Exercise description: Taking the line with "Se vacancy, 32-atom" as the first and the line with "C₁₇H₁₅BrO₂ (space group" as the last, set down exactly every line in that range from the entries below, and no more.

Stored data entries
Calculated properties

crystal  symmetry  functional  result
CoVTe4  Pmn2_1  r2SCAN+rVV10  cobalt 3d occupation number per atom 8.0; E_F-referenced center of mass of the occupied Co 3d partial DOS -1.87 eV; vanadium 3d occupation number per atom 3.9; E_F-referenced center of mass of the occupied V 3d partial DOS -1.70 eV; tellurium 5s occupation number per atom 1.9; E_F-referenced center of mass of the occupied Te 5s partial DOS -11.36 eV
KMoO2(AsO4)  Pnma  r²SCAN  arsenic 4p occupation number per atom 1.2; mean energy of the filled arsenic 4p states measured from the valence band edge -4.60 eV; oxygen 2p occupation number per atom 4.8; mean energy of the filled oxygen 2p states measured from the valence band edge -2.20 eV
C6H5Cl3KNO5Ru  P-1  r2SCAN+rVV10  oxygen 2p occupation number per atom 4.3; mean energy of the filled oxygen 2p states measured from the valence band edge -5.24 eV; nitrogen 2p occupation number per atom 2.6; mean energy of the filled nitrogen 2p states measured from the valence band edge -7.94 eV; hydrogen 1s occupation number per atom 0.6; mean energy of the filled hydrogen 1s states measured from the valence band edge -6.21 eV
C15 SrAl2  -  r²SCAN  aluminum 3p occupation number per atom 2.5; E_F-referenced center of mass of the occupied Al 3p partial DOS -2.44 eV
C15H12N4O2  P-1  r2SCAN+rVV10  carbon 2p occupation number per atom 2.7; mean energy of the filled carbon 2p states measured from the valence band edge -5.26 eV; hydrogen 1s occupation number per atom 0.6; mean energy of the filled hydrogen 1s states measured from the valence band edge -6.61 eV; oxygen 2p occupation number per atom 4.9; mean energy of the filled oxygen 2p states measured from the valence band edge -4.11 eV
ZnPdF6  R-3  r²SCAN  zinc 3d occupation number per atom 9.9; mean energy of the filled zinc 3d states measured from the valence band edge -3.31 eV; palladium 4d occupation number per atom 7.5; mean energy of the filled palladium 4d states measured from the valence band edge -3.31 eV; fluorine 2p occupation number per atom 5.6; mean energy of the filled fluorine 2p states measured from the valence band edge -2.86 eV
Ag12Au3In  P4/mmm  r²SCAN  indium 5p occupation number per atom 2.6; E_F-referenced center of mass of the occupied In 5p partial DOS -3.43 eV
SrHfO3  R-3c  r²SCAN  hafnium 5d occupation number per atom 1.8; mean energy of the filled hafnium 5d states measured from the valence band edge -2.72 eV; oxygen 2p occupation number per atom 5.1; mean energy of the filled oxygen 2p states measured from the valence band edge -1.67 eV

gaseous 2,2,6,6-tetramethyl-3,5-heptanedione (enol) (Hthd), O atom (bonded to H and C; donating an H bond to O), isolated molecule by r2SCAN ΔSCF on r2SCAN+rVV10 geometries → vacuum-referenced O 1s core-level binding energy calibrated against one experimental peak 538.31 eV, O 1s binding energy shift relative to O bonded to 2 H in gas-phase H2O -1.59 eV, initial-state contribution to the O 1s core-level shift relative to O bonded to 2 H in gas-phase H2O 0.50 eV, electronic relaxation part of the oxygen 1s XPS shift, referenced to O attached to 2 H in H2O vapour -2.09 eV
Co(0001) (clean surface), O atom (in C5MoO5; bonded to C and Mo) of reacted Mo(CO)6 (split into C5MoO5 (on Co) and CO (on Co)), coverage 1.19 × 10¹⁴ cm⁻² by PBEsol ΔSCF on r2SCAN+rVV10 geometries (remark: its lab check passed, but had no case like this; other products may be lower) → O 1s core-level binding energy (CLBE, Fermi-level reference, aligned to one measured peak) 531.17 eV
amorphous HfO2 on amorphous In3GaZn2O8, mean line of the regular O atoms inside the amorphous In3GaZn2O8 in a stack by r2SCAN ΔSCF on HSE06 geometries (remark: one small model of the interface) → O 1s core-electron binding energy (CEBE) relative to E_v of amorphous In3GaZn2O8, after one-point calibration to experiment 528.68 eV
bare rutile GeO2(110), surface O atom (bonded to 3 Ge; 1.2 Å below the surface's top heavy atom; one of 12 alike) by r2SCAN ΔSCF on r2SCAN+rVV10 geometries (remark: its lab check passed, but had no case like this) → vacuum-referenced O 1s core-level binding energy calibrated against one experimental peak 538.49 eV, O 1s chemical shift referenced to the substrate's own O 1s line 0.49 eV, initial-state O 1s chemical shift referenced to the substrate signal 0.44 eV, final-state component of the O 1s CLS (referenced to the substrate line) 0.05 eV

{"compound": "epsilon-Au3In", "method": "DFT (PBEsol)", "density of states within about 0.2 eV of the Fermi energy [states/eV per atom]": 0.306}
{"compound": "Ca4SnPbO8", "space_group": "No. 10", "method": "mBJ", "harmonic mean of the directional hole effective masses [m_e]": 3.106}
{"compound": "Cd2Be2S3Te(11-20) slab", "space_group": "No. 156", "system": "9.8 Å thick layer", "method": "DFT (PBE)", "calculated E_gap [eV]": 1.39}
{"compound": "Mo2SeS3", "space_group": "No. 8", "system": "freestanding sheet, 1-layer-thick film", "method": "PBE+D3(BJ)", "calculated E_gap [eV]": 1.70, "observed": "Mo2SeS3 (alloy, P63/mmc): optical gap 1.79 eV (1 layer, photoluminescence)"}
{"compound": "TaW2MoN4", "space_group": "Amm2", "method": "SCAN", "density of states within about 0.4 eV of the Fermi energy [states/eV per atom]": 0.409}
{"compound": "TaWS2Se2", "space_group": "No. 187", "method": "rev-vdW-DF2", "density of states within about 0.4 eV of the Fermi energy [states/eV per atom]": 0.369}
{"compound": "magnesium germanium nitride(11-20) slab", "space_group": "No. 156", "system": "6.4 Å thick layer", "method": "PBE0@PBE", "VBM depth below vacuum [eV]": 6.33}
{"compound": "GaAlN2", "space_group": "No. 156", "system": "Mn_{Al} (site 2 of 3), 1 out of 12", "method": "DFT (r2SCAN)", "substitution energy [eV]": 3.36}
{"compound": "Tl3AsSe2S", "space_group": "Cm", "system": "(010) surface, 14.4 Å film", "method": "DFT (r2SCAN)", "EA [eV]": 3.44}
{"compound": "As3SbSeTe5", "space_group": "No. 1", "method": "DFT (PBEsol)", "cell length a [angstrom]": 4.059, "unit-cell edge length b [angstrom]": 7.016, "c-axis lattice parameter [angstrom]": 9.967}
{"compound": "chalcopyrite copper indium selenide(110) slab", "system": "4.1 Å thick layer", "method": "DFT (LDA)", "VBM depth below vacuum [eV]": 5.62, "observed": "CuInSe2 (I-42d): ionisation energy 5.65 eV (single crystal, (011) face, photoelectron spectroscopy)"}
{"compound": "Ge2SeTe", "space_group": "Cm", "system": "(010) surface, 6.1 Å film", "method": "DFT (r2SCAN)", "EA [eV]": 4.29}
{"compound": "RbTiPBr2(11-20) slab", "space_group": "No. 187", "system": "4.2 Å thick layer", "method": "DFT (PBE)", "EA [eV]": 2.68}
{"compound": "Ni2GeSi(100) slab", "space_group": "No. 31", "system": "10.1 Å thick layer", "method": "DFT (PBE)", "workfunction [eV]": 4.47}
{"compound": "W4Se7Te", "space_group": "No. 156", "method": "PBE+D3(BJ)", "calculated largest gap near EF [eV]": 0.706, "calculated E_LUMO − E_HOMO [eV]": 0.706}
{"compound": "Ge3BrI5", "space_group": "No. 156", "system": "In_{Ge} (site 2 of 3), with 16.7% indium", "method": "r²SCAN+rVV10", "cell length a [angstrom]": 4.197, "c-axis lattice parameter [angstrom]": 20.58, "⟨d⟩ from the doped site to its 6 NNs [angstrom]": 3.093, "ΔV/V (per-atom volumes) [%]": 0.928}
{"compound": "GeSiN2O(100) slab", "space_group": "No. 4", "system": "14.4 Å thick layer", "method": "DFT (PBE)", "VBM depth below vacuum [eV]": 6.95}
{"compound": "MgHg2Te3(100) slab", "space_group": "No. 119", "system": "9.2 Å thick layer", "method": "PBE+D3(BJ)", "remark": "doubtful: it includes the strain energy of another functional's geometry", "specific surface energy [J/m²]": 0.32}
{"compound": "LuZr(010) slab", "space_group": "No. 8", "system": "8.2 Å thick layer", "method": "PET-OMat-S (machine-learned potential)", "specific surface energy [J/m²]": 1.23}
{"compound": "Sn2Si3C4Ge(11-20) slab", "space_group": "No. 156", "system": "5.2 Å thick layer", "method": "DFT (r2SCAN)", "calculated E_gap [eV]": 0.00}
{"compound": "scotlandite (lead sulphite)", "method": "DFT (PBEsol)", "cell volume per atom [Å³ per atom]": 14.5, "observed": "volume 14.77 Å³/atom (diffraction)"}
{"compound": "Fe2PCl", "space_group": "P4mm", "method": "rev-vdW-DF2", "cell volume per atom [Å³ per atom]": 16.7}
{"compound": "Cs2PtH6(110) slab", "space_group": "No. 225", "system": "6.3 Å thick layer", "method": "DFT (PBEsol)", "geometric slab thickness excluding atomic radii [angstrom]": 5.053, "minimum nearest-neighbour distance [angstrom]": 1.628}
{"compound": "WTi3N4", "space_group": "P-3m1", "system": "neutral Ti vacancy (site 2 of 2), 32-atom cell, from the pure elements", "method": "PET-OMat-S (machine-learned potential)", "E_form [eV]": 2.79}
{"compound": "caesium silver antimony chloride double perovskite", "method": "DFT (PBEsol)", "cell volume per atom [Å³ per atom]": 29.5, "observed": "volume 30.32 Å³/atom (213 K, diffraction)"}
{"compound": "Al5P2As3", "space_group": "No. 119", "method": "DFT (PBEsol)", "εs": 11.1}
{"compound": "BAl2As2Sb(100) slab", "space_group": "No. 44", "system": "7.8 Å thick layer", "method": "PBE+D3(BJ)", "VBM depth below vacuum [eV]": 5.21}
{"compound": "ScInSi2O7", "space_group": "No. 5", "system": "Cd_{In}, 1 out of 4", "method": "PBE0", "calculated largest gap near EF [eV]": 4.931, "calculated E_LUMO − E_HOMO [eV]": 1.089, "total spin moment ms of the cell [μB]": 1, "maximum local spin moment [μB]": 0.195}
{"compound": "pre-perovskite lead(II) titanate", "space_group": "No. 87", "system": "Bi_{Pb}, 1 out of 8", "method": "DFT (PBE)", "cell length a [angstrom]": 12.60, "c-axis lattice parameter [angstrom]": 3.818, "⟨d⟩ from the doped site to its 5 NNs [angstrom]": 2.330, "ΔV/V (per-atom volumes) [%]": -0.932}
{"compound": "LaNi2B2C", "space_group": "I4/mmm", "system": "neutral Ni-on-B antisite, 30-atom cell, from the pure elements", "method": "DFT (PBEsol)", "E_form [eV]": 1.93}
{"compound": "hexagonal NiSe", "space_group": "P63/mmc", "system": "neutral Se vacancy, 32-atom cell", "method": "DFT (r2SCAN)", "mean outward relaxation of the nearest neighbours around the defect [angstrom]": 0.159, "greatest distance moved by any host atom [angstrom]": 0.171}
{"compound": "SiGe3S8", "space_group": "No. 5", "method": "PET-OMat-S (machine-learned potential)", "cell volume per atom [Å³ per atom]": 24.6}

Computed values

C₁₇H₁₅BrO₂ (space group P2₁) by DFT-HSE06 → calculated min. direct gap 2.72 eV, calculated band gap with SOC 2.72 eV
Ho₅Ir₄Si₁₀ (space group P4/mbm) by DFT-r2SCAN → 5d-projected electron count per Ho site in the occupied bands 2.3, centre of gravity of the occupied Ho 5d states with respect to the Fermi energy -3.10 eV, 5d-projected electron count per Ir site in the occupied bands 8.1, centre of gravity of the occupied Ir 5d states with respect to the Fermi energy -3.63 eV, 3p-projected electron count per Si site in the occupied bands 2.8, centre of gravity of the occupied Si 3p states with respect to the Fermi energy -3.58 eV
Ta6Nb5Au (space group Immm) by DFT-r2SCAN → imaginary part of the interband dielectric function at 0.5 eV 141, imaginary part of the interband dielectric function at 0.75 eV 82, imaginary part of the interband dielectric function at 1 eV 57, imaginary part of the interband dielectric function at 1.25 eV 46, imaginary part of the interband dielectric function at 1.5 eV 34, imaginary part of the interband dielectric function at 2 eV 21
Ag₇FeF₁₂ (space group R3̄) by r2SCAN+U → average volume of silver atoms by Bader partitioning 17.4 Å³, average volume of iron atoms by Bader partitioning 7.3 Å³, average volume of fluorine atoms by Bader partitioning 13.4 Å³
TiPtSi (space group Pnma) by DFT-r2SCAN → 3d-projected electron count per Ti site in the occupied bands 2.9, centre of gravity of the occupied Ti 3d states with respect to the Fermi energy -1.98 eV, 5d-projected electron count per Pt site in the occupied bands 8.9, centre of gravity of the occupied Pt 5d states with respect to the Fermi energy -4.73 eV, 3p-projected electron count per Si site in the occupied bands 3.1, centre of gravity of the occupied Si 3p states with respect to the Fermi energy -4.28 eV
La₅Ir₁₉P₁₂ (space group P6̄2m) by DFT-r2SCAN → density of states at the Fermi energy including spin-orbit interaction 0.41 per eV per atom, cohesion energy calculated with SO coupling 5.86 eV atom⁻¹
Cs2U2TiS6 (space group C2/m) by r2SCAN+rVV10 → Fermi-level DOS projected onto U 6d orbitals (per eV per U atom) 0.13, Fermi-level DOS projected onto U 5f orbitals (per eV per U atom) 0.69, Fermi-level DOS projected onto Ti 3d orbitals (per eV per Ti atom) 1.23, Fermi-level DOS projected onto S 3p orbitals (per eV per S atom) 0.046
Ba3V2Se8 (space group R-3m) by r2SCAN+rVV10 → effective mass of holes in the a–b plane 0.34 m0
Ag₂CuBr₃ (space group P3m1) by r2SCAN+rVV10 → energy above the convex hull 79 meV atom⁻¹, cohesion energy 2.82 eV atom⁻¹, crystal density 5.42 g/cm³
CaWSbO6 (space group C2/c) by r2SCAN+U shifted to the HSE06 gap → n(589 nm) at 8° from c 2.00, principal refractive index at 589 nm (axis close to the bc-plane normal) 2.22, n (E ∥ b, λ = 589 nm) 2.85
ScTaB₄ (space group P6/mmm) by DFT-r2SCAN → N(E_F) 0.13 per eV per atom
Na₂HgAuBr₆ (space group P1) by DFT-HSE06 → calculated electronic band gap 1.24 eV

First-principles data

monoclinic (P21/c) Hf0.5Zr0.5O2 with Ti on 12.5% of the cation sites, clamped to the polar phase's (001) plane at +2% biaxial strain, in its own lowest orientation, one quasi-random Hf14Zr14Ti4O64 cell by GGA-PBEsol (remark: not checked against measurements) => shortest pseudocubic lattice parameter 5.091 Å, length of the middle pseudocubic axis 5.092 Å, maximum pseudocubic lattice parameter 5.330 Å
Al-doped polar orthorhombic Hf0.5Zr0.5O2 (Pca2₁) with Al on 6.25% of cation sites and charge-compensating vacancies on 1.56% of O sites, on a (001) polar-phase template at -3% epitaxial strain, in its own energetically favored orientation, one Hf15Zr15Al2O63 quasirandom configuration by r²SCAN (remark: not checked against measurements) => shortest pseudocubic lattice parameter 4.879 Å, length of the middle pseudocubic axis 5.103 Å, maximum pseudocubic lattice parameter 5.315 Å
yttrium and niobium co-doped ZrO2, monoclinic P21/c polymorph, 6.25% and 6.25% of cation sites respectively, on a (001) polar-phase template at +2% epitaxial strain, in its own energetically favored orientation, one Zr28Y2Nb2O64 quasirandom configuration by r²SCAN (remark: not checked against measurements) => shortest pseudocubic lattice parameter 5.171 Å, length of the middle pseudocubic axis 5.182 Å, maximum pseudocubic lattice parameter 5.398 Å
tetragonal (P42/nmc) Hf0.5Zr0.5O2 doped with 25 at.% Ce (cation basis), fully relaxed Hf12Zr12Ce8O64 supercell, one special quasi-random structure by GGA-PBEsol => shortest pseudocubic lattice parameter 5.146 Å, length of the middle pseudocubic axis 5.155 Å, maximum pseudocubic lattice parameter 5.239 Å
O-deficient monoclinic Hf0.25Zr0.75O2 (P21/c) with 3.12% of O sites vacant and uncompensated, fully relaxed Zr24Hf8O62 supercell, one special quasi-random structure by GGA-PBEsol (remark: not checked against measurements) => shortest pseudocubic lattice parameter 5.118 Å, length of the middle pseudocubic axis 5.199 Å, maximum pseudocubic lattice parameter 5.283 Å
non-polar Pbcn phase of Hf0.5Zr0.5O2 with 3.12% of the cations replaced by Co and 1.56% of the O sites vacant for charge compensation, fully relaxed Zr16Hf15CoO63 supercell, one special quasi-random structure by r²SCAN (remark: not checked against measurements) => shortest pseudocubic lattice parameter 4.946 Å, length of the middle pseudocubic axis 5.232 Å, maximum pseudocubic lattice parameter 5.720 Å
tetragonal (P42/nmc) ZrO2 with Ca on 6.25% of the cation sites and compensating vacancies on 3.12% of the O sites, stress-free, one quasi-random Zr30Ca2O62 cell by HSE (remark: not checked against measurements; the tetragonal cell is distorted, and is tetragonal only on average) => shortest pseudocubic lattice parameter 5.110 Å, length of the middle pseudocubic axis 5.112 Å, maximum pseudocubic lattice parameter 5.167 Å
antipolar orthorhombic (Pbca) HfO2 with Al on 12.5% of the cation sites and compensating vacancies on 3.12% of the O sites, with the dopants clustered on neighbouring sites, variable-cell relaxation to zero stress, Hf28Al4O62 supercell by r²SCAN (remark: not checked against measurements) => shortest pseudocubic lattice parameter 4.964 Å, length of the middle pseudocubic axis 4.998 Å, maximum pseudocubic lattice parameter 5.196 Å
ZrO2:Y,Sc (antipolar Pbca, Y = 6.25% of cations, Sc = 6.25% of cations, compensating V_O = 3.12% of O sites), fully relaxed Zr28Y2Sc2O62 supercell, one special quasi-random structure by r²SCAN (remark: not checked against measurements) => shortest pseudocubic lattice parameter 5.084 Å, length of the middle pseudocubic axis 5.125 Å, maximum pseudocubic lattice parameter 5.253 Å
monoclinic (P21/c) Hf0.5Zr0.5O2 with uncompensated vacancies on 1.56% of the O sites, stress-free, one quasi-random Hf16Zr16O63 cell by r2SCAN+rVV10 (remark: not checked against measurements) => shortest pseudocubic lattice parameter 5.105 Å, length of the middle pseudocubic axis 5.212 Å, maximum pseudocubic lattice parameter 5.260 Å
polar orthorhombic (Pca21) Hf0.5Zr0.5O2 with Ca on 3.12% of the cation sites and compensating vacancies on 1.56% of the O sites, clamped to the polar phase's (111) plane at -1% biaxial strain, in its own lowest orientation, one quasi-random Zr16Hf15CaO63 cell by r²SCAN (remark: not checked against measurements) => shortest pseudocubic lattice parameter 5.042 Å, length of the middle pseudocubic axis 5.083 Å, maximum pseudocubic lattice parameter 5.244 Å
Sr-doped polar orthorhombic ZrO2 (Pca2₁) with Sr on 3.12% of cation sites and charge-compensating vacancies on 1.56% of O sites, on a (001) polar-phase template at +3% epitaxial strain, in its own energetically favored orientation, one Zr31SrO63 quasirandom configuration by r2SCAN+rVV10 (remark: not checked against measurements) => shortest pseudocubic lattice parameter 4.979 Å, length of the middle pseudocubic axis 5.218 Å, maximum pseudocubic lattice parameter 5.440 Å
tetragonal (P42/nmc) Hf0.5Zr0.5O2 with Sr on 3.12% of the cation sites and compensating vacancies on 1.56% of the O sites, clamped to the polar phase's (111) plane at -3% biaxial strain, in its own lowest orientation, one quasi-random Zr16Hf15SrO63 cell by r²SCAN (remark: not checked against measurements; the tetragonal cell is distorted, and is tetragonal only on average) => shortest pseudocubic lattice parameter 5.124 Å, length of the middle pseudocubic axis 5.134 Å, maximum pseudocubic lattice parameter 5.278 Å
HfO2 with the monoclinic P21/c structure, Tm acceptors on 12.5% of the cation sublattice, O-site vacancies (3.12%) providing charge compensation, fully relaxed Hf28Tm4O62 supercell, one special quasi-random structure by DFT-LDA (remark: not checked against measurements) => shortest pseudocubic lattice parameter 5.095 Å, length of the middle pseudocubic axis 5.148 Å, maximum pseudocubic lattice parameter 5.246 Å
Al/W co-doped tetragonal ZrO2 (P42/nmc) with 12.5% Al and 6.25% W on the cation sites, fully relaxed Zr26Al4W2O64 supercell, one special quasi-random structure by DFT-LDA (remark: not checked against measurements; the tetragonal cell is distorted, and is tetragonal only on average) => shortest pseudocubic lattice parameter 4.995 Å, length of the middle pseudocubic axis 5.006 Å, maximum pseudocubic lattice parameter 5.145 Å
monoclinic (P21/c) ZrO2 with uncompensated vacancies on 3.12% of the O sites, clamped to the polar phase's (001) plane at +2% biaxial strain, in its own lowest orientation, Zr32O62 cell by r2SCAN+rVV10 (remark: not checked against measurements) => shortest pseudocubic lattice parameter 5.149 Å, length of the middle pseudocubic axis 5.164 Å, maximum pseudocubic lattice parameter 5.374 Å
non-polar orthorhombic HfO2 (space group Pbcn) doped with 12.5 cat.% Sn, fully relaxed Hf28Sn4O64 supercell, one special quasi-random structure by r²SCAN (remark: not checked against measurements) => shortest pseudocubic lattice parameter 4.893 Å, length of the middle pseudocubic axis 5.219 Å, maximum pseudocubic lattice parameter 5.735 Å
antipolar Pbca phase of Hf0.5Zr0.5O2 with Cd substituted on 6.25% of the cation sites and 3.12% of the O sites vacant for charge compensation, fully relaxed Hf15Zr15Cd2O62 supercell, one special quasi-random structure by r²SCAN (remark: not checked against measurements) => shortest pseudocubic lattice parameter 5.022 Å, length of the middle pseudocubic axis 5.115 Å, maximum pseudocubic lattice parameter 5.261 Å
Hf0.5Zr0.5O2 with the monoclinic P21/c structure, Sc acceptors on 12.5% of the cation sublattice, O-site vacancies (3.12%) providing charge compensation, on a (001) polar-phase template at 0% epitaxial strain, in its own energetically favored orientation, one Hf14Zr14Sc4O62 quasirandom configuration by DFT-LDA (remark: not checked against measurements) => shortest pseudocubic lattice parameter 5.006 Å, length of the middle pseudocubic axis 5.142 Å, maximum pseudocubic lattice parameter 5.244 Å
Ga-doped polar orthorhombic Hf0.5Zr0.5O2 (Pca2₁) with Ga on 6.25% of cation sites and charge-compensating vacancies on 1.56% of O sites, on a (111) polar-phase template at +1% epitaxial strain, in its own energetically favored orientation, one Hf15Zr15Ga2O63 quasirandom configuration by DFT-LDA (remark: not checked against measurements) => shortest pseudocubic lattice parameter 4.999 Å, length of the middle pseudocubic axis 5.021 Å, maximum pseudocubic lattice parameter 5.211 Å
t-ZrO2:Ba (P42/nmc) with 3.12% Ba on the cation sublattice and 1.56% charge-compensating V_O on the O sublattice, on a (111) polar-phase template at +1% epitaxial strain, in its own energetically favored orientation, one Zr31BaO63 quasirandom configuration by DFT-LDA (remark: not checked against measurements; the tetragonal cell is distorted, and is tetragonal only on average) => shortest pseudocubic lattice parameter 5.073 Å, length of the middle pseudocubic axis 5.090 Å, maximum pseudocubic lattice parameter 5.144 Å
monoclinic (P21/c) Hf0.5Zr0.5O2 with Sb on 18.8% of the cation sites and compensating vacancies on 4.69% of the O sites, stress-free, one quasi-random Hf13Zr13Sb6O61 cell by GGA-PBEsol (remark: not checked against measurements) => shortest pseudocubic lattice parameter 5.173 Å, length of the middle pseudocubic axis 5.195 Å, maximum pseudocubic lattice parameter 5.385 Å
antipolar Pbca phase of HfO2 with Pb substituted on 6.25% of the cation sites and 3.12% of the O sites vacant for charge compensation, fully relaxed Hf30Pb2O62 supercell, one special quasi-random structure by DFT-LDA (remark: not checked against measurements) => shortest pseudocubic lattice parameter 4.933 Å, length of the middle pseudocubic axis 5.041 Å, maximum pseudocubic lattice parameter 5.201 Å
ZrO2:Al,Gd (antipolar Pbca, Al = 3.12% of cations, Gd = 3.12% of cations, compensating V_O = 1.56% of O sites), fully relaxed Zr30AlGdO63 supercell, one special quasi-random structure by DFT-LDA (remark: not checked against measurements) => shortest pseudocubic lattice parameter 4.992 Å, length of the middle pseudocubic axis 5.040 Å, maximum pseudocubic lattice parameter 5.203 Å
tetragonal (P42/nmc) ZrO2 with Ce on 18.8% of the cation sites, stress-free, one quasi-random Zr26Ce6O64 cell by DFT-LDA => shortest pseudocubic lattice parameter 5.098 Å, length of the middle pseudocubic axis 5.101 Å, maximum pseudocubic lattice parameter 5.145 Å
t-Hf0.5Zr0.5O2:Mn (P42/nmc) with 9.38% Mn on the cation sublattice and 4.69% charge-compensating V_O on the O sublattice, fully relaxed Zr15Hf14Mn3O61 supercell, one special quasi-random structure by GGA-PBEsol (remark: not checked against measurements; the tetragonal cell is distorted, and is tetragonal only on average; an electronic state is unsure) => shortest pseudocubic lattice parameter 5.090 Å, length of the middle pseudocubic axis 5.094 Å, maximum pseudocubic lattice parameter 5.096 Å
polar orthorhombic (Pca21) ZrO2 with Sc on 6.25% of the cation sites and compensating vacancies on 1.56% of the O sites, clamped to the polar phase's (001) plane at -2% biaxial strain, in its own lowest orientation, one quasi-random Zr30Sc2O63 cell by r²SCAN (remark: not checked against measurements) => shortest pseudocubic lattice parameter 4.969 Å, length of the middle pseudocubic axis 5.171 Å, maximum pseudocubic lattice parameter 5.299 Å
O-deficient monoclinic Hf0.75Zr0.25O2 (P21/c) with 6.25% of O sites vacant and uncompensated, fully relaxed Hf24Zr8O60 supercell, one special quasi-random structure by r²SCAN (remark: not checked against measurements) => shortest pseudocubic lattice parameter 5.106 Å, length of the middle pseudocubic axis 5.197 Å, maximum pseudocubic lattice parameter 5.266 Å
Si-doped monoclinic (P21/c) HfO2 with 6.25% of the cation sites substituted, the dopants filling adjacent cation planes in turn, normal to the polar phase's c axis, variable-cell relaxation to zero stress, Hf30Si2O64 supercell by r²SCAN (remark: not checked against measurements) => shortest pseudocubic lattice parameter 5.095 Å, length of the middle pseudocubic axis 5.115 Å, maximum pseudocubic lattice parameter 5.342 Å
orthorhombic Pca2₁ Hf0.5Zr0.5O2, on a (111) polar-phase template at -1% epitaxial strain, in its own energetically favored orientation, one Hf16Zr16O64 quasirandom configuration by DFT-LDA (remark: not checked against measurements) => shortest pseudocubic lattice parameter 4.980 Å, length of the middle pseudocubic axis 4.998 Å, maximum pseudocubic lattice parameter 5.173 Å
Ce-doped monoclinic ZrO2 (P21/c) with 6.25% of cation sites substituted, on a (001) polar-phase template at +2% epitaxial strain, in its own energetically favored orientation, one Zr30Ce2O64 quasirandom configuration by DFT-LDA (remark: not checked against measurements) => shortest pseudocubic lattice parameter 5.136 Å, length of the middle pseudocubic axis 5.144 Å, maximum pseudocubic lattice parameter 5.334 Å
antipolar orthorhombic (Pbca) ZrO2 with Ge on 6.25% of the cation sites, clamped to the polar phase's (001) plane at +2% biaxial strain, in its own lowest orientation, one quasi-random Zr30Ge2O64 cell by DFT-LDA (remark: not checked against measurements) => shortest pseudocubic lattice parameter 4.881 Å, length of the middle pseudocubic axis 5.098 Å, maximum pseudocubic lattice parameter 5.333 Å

Task solution:
{"compound": "hexagonal NiSe", "space_group": "P63/mmc", "system": "neutral Se vacancy, 32-atom cell", "method": "DFT (r2SCAN)", "mean outward relaxation of the nearest neighbours around the defect [angstrom]": 0.159, "greatest distance moved by any host atom [angstrom]": 0.171}
{"compound": "SiGe3S8", "space_group": "No. 5", "method": "PET-OMat-S (machine-learned potential)", "cell volume per atom [Å³ per atom]": 24.6}

Computed values

C₁₇H₁₅BrO₂ (space group P2₁) by DFT-HSE06 → calculated min. direct gap 2.72 eV, calculated band gap with SOC 2.72 eV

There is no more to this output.